What to produce —
According to the assignment on predictive analytics, how many pages would an appropriate response generally take up for each case?

Exercise passage —
+++
In this assignment you will use Predictive Analytic techniques to analyze four business cases.
The data for this assignment can be found in Canvas in Excel or CSV format. The intention is that you will
upload the data to Tableau and complete your analyses there; however, you may also use other tools
(including Excel).
Please prepare a PowerPoint presentation which addresses your findings regarding the questions and
issues presented for each of the cases. A PowerPoint template is available on Canvas. The format of your
presentations should be appropriate for a business presentation on the issues raised in the cases. Your
work should include accurate analyses, appropriate visualizations that support your analysis and
succinct verbal explanations of your findings. An appropriate response would generally be 3 – 5 pages in
length for each case.
You will submit your assignment by uploading your PowerPoint document to Canvas.
You have a data set of Diamond prices for over 50,000 diamond sales which have been divided
into a Training Set and a Validation set. The data contains the following characteristics of a
diamond:
(1) Carat
(2) Cut
(3) Color
(4) Clarity
(5) Depth
(6) Table
(7) X
(8) Y
(9) Z
Carat, Cut, Color, Clarity are the traditional “4 C’s” of diamond ratings. X, Y and Z are the
physical measurements, and Depth and Table are further measurements of the shape of the
diamond as shown here:
Create a Model using the Training Set to predict a Diamond’s Price as a function of the variables
shown above.
Investigate how successful the model is in predicting prices by demonstrating the MAPE of the
Validation set. Discuss which sorts of diamonds are not being valued properly and suggest ways
to handle that in the model.
+++
Collected data —
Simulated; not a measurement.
{"formula": "CsFeS2", "space_group": "Immm", "property": "band gap and magnetic moments under pressure", "method": {"name": "r²SCAN+rVV10, from cells of slightly less and more volume with the shape and atoms relaxed, at 0 K", "program": "dft", "known_error": "In our tests of r²SCAN on nine mostly stiff crystals without moments, the gap's dE/d ln V was on average 1.0 eV from the measured one and its dE/dP 7 meV per GPa, though a soft crystal's error per GPa can be many times that, and those tests say nothing of a magnet's slopes."}, "notes": ["The remaining notes are on the crystal's structure and ground state.", "Without a U, the gap in r²SCAN+rVV10 of a compound with moments on an open d shell can be several times too narrow.", "r²SCAN+rVV10 can choose the wrong magnetic order, or give one to a crystal that really has none."], "caution": "Some of these results are doubtful; see the notes after them.", "structure": {"cell": {"a": 5.436, "b": 7.103, "c": 11.737}, "sites": [["Cs", "4i", 0, 0, 0.3305], ["Fe", "4e", 0.2486, 0, 0], ["S", "4g", 0, 0.2485, 0], ["S", "4j", 0.5, 0, 0.1504]], "relaxed_in": "r²SCAN+rVV10", "starting_structure": "a measured one from the Crystallography Open Database"}, "values": {"gap_slope_with_pressure_meV_per_GPa": -16.6, "gap_slope_with_log_volume_eV": 0.32, "least_direct_gap_slope_with_log_volume_eV": 0.33, "log_moment_slope_with_log_volume": 0.19, "hydrostatic_bulk_modulus_GPa": 19.5}, "ground_state": {"method": "r²SCAN+rVV10", "program": "dft", "energy_above_hull_meV_per_atom": 0, "band_gap_eV": 1.35, "magnetic_order": "antiferromagnetic"}, "notes_on_the_results": {"notes": ["With 2% less and more volume (steps of 0.02 in ln V), and the shape and atoms relaxed, in the same magnetic order, the pressure changes by +0.41 and −0.37 GPa, which is a bulk modulus of 19.5 GPa. Each 1% of volume changes a by 0.12%, b by 0.31% and c by 0.56%.", "The r²SCAN+rVV10 gap changes by −7 meV when squeezed and by +6 meV when stretched, so dE/d ln V is 0.32 eV and dE/dP is −16.6 meV per GPa.", "The least direct gap changes by −7 meV when squeezed and by +6 meV when stretched, so its dE/d ln V is 0.33 eV and its dE/dP is −17.0 meV per GPa.", "The integral of the spin density's size, which is 0.93 μB per atom, changes by −0.40% when squeezed and by +0.37% when stretched, so d ln m/d ln V is 0.19.", "In this method a strain lowers the structure's energy, so it is mechanically unstable, and these results are for it with its symmetry kept.", "A slope of under 1 eV in the volume is within the method's error, so even its sign is unsure."]}, "run_times": {"this_property": ["r²SCAN+rVV10 relaxation in a fixed cell, 6 runs (8 atoms, 192 k-points, spin-polarised): from 16 s (1 step) to 43 s (4 steps) on 16 vCPUs (AMD EPYC), summing to 2.6 min.", "r²SCAN+rVV10 single point with band energies, 3 runs (8 atoms, 192 k-points, bands at 33 k-points, spin-polarised): 13 to 18 s each on 16 vCPUs (AMD EPYC), summing to 45 s.", "Together these used 54 vCPU-minutes."]}}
+++
Your response —
3 – 5 pages for each case.